When, in e for extinction, Beast says he never understood why Charles Xavier have them dressed like superheroes if they were first responders, rescue workers, it is not because Beast is holding superheroes in disdain. Beast had been a member of multiple superhero teams at that point – the Avengers, the Champions, the Defenders – but he is right that traditionally, the X-Men do not go look for crime to stop, their primary initiatives are the rescue and caretaking of other mutants, fostering relations between mutants and other cultures, disaster relief.

It’s about looking the part.

Part of being new, is that everything old is new again, but just the style of it, not the context. The context cannot be the old context.

The New X-Men costumes do not, really, look all that different from the original X-Men costumes, adding, mostly, seams and tread, and doing away with masks. Black and yellow. Standardized. Dark limbs, yellow around the torso.

 

Quitely/Morrison 2001 & Kirby/Lee 1963

 

Color is both forward and nostalgic in New X-Men, with a note about Professor Xavier hand painting water colors of their early supervillains to educate the X-Men in identifying their costumes as if they were heraldic coats of arms. One of the tips that Xorn is a disguised Magneto is a purely impressional use of Magneto’s traditional color scheme, a symbolic crest only for the readers.

In the final arc, Here Comes Tomorrow – named after a 1966 Monkee’s song written by Neil Diamond, Look Out (Here Comes Tomorrow) – we are shown a radical, dramatically different future, human populations collapsed to only a single, desperate, superhero city, the rest of the Earth wastelands of abused climate, nations of mutants and of have intelligent termites. Ironically, this is not some deep ten million years later future, but only a few generations from our modern day.

The far future of Here Comes Tomorrow is drawn by a quintessential late 80s X-Men artist, Marc Silvestri, doing a hyper-competent take on his earlier run, and colored with that earlier run, and a famous cover of a crucified Wolverine, specifically in mind. The entire future is suffused with purple and green.

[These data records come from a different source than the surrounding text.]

ML-r2SCAN with HSE06 band edges predicts that a substitutional Fe impurity at the Zn site in Zn₃GaAlSe₆ (R3) (remark: further charges may be stable) has an acceptor level (0/-1) above Ev of 2.40 eV.
ML-r2SCAN with HSE06 band edges predicts that a substitutional F impurity at the O site in Ge₃SiO₈ (P3₂21) (under the most favorable growth conditions for the defect) (remark: further charges may be stable) has a formation energy (EF = Eg/2) of 0.56 eV.
ML-r2SCAN+rVV10 with HSE06 band edges gives Ce(001) on TiO2(101) (anatase structure) a φBn of -0.02 eV.
ML-DFT-r2SCAN gives VZn2Al (P4/mmm) a plasma frequency ωp of 3.61 eV.
ML-r2SCAN+rVV10 gives Ac2PdSe (Cmcm) a bulk modulus of 65 GPa.
ML-r2SCAN with HSE06 band edges gives a substitutional Ge impurity at the P site in MgP₂ (C2/c) (remark: further charges may be stable) a donor level (+1/0) above Ev of 0.30 eV.
ML-DFT-r2SCAN predicts that Ba₃SrGa₃Al₃O₁₂Te (P1) has a formation energy per atom of -2.81 eV/atom.
ML-r2SCAN+rVV10 with HSE06 band edges gives a substitutional F impurity at the Se site in Mg₂TeSe (Cm) (under the most favorable growth conditions for the defect) (remark: further charges may be stable) a formation energy (EF = Eg/2) of 1.17 eV.
ML-DFT-r2SCAN gives Sc₄O (C2/c) a bulk modulus of 74 GPa.
ML-r2SCAN+U predicts that CdZrO₃ (Pnma) has an ε∞ of 4.90.
ML-r2SCAN+rVV10 gives Te₁₆O₃₃ (P1) (at T = 300 K) a lattice thermal conductivity κl in the absence of isotopic disorder of 1.22 W/(m·K).
ML-DFT-r2SCAN predicts that the (100) face of HfMg₉In₂ (Amm2) has a r²SCAN adsorption energy of NH₃ of -0.87 eV.
ML-r2SCAN with HSE06's shift predicts that amorphous Sn82Bi12Si6 oxide (remark: a learned potential made the glass; this method failed a lab check) has a predicted optical band gap (Tauc) of 2.58 eV.
ML-DFT-r2SCAN gives the (01-11) face of Ti₃Tc₂Al (P-3m1) a workfunction of 3.84 eV.
ML-DFT-r2SCAN predicts that Ca₂BeAl₂Si₃O₁₂ (P2₁) has a shear modulus G of 63 GPa.
ML-DFT-r2SCAN gives IrNiRu4Sn2 (P4/mmm) a formation energy per atom of 0.05 eV/atom.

Everything in his future feels strange and new, but it is the same hypocrisies, the same political and familiar squabbles. Events and even personal names mirror biblical stories and historical events. Wolverine compare is it to the fall of Rome. Beast believes he is a kind of beast of the Apocalypse.

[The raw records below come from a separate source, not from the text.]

Formula, Space group, Functional, Estimated band gap Eg [eV]
YSn2O3Br, I-42m, ML-DFT-HSE06, 2.37
AgCoIO6, C2, ML-DD-RSH-CAM with spin-orbit coupling, 2.09
SnLiO₂F, P2₁/m, ML-G0W0 with spin-orbit coupling, 5.28
LiPH₂S₂, Pnn2, ML-G0W0 with spin-orbit coupling, 5.23
C₇H₈BNO₂, P2, ML-DFT-HSE06, 4.39
BeK₂SiS₄, Fddd, ML-HSEsol, 4.34
Y₂TiO₇, P2₁/m, ML-DFT-HSE06, 4.08
V₂Ti₄Te₁₃, C2/c, ML-DFT-HSE06, 0.00
Cs₂Si₂GeSe₄S₆, Pm, ML-DFT-HSE06, 2.92
Sc₂InN₃, Cm, ML-DFT-HSE06, 2.10
AlBe₂Te₂N, R3m, ML-DFT-HSE06, 1.83
Sc₄Ag₂Mn₂O₁₇As₄, P1, ML-DFT-HSE06, 3.10
AlZn₃As₃, C222₁, ML-GW (G0W0 from HSE06), 1.29
Na₄SiCS₆, P-1, ML-evGW0, 4.85
NbMn₂GeTeO, R-3m, ML-DFT-HSE06, 0.00
AlCsH₄, Pnma, ML-DD-r²SCANH with spin-orbit coupling, 8.43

Many of the background characters are remixed allusions to preexisting characters, while types have emerged, including a proliferation of angel-like and demonic-seeming mutants and a new lifeform that seems to be Cassandra Nova’s predecessor yet in her future.

“I even based the Imperial Guard on members of the Legion of Super-Heroes,” admitted Morrison, “I was thinking of everything that have been done before and trying to do an updated version of it.”

When the Shi’ar Imperial Guard, created in 1977 by Dave Cockrum and Chris Claremont for Uncanny X-Men, make their New X-Men debut, they appear strange and new, yet real differences from previous portrayals are only mildly different translation of their title, now rendered as the Imperial Superguardians, some cosmetic alterations, and casual portrayal of their alien abilities as explicitly alien.

The secret lab in England called, The World, call to mind the wave of British-first comics, Marvel UK, and their early 90s habit of pairing new, mostly lab-grown superheroes with members of the X-Men.

As Grant Morrison put it, “If you are playing The Blues, you have to play a C chord. If you are playing X-Men, you have to play certain elements.”

of living and dying may, in its title, have a reference to Sogyal Rinpoche’s The Tibetan Book of Living and Dying. Or, perhaps not.

Everything is a reference, everything from an influence, runs the risk of becoming confusing and septic, but within New X-Men, knowing what the references are can be entertaining, but it is never necessary.

All necessary information at any given moment is on the pages. Not another comic published the same month. Not in twenty year old comics identified in the footnotes.  Not in special spell everything out oneshots or guidebooks.

In playing X-Men, Morrison made certain they played the chord in their comic.